Hello Stackoverflow Community,

I am reaching out to you all for ideas on how to handle bigrams of the same word in a different sequence in topics modeling in python.

I have a topic model where two bigrams which mean the same are treated as different features because they are in different order. I need a way to have to treat those two bigrams as synonyms.

Ideas and suggestions are welcome.

Ex. ‘lease extension’ and ‘extension lease’ I want to treat them as the same word in a word matrix

Any type of suggestions and ideas are most welcome.

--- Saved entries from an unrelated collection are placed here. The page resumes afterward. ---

{"compound": "Ga2Hf2O7", "space_group": "C2/m", "method": "evGW0@PBEsol", "computed bandgap energy [eV]": 4.66}
{"compound": "SnPt3Te8", "space_group": "P2/m", "method": "SCAN", "computed bandgap energy [eV]": 0.00}
{"compound": "rhombohedral BiAlO3", "space_group": "R3c", "method": "r²SCAN+D4", "computed bandgap energy [eV]": 3.49}
{"compound": "carbon diselenide", "space_group": "P4_2/mnm", "method": "HSE06+D3", "computed bandgap energy [eV]": 3.25}
{"compound": "C4H7BrINTe2", "space_group": "Cc", "system": "P = 6 GPa", "method": "HSE", "computed bandgap energy [eV]": 2.10}
{"compound": "Mg2TiO4", "space_group": "Imma", "system": "at 8 GPa", "method": "GGA-PBEsol", "computed bandgap energy [eV]": 3.44}
{"compound": "UPdSb2", "space_group": "P4/nmm", "method": "MS0", "remark": "not the ground state", "computed bandgap energy [eV]": 0.00}
{"compound": "CaEuFe4Si4", "space_group": "Cmmm", "system": "-2% biaxial strain parallel to (010)", "method": "HSE", "computed bandgap energy [eV]": 0.00}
clean Mo(110) vs. amorphous SiO2 with 4.1 OH/nm², initial uptake of (1-ethyl-1,4-cyclohexadiene)(ethylbenzene)ruthenium with no inhibitor, precursor supplied at 10 Pa
functional: transition-state theory on optB88-vdW//r2SCAN+rVV10 (no better than guessing on published processes)
remark: r2SCAN+rVV10 missed its lab check on sticking probabilities; first steps on ideal surfaces, not a film's selectivity; one patch of a glass that a learned potential made; the limits are for a further step that takes 1 s or no time; the reference surface relaxed to a lower form; the slab has a lower form; this approach missed its lab check on selectivity; uptake on Mo(110) may be too high; uptake on SiO2 is rough
lower limit of log_10[R_uptake(Mo(110))/R_uptake(SiO2)] at 250 °C: 0.0
lower limit of log_10[R_uptake(Mo(110))/R_uptake(SiO2)] at 350 °C: 0.0
upper end of the range of log10(rate on Mo(110) / rate on SiO2) for uptake at 250 °C: 4.6
upper end of the range of log10(rate on Mo(110) / rate on SiO2) for uptake at 350 °C: 5.8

Calculated properties

Si, Pt-N pair (PtSi–NSi), charge 0, spin 1/2, about C1 symmetry, nucleus: Si with 1 Pt at 2.34 Å and 3 Si at 2.35 to 2.40 Å, 2.34 Å from the atom with the most spin by PBEsol on HSE06 geometries (remark: this charge is never the stable one; the isotropic part lacks core polarization) => Si-29 contact hyperfine constant -26.1 MHz, ²⁹Si dipolar hyperfine coupling T (A∥ = a_iso + 2T) -5.65 MHz
beta-Si3N4, C-Al pair (CSi–AlSi), charge 0, spin 1/2, about C1 symmetry, nucleus: Si with 4 N at 1.72 to 1.74 Å, 1.72 Å from the atom with the most spin, the higher in isotropic coupling's size of 2 such by DD-PBE0 on HSE06 geometries (remark: the isotropic part lacks core polarization) => Si-29 contact hyperfine constant 31.2 MHz, ²⁹Si dipolar hyperfine coupling T (A∥ = a_iso + 2T) 0.62 MHz
beta-SiC, vacancy-O pair (VSi–OC), 3C polytype, charge -1, spin 1/2, about Cs symmetry, nucleus: Si with 4 C at 1.83 to 1.91 Å, 1.83 Å from the atom with the most spin, mean of 2 alike by DD-PBE0 on HSE06 geometries (remark: the isotropic part lacks core polarization) => Si-29 contact hyperfine constant 27.0 MHz, ²⁹Si dipolar hyperfine coupling T (A∥ = a_iso + 2T) 0.85 MHz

With r²SCAN+rVV10//rev-vdW-DF2, we obtain for the reaction NH3* → NH2* + H* on Mo(110) precovered with 4.5 N(CH3)2 per nm² (1.12 nm² cell) (remark: the same calculation in rev-vdW-DF2 missed its lab check on clean surfaces' barriers; the layer rearranges into a higher form than its reference, and a lower one may exist; the barrier may be too high, as the path starts above the reactants' lowest state) an activation barrier from the adsorbed reactant of 0.69 eV and a reverse activation barrier from the separately adsorbed products of 1.86 eV.

With rev-vdW-DF2, we obtain for breakdown of CH3C(CH)NCCHN already adsorbed on Co/Si-terminated CoSi(100) into CH3C(CH)NC* and HCN* (remark: this method missed its lab check) an activation barrier from the adsorbed reactant of 1.15 eV.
With the Bethe-Salpeter equation (on r2SCAN's bands, from G0W0's gap), we obtain for cubic K2GeF6 (gap: G0W0) a calculated photon energy of the first bright exciton (counted from G0W0's gap) of 9.73 eV.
Q: What does r2SCAN give for orthorhombic CaCu2Zn5 (Immm)?
A: The reflectance (450 nm) is 72 %, the reflectance (550 nm) is 83 %, the reflectance (633 nm) is 84 % and the reflectance (650 nm) is 84 %.

Q: What does r2SCAN give for tetragonal Nb4NiGe (P4/mcc)?
A: The bulk modulus is 194 GPa.

Q: What does r2SCAN give for orthorhombic Ca3ZnGe2 (Pnma)?
A: The density is 3.61 g/cm³.

Q: What does r2SCAN give for rhombohedral Ba3Pt7Ag2 (R-3m)?
A: The formation energy is -0.67 eV/atom.

Task: estimate the r2SCAN result for orthorhombic Ba3Au4In4 (Immm).
Answer: shear modulus 20.4 GPa, Young's modulus 53.8 GPa, Poisson ratio 0.32, density 9.14 g/cm³, hydrostatic bulk modulus 49.9 GPa and universal anisotropy index 1.0

Task: estimate the r2SCAN result for orthorhombic La3Ni4In4 (Immm).
Answer: states at the Fermi level per eV per atom of its element (La 5d) 0.69, states at the Fermi level per eV per atom of its element (La 4f) 0.078, states at the Fermi level per eV per atom of its element (Ni 3d) 0.36, states at the Fermi level per eV per atom of its element (In 5s) 0.028 and states at the Fermi level per eV per atom of its element (In 5p) 0.41

Q: What does r2SCAN+U give for monoclinic Mg5MnO6 (C2/m)?
A: The nearest neighbours (Mg–O) is 2.07 Å and the nearest neighbours (Mn–O) is 2.17 Å.

Task: estimate the r2SCAN+rVV10 result for trigonal LaAuSb (P3m1).
Answer: computed band gap with spin-orbit coupling 0.00 eV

Thank you in advance, Nikhar

1 Answers1

1

Before you treat these bigrams as interchangeable, you have to make sure that they actually are. If they are not, it will reduce the quality of your analysis. 'foot_doctor' and 'doctor_foot' may not refer to the same thing - especially if you took other preprocessing steps, such as stemming or lemmatizing, i.e. turning 'the doctor's foot' into 'doctor foot'.

Assuming the meaning of these bigrams is interchangeable: Treat them as interchangeable - you can just rewrite one to be the other. Python offers a lot of built-in string functions. In your example, using replace(), we can replace one bigram with another.

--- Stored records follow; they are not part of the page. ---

First-principles data

tetragonal PbSn4SeTe4 (I4mm), biaxial ε∥ = +3%, (100) plane / optB86b-vdW (remark: doubtful: the gap is so narrow that the bands may be crossed or inverted) / calculated Eg: 0.05 eV
trigonal LiInAs (P-3m1) / HSE12 / calculated Eg: 0.70 eV
monoclinic ordered In0.5Al0.5BN2 (Pm), uniaxially strained by -2.25% along [001] / HSE06 / calculated Eg: 3.70 eV
GaBP2 (P-4m2), -0.5% uniaxial strain along [001] / MN12-SX / calculated Eg: 1.12 eV
In4Al3NP6 (R3m), on the lattice of Ga4Al3NP6 / vdW-DF-cx (remark: doubtful: the gap is so narrow that the bands may be crossed or inverted) / calculated Eg: 0.08 eV
rhombohedral ordered K0.5Na0.5PbBr3 (R3) / TASK / calculated Eg: 4.15 eV
K4InI3Br2 (C2/m), +3% uniaxial strain along [010], other dimensions held / LDA / calculated Eg: 2.71 eV
tetragonal La6MnZnN2 (I4/mmm), biaxial ε∥ = +2.4%, (110) plane / r2SCAN (remark: doubtful: the cell isn't fully relaxed) / calculated Eg: 0.00 eV
white phosphorus (P-1), P = 0.5 GPa / LDA / calculated Eg: 2.62 eV; vs measured: P (fibrous red phosphorus, P-1) at ambient pressure: band gap = 1.9 eV
GeSi7C2 (R3m), at 6 GPa / r2SCAN+SOC / calculated Eg: 0.00 eV
Hf3Zr2SSe9 (P3m1) / DD-r2SCANH / calculated Eg: 1.13 eV
orthorhombic ordered InP0.2As0.2Sb0.6 (Imm2), P = 1 GPa / HSE06 / calculated Eg: 0.39 eV
tetragonal TaCu3 (P4/mmm) / N12-SX / calculated Eg: 0.00 eV
Hf2S (P63/mmc) / HSE03 / calculated Eg: 0.00 eV
trigonal Mg2ZnO3 (P3m1), P = 6 GPa / LDA / calculated Eg: 2.08 eV
monoclinic hafnium oxide, P = 2 GPa / HSE06 / calculated Eg: 5.70 eV; vs measured: HfO2 (monoclinic, P21/c) at ambient pressure: band gap = 5.7 eV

oldfakedoc = 'my landlord gave me a lease extension'
newfakedoc = oldfakedoc.replace('lease extension', 'extension lease')
print (newfakedoc)

gives my landlord gave me a extension lease. Loop over all bigrams you want to replace, and then run your model.

You can use this approach also if you do not want to stem or lemmatize all of your documents, but have topics that load very heavily on words that are strongly related, such as "jump" and "jumping". Also, make sure you do not overwrite your raw data, so you can go back and reconstruct where these replacements were made, if you need to.

jhl
  • 671
  • 6
  • 23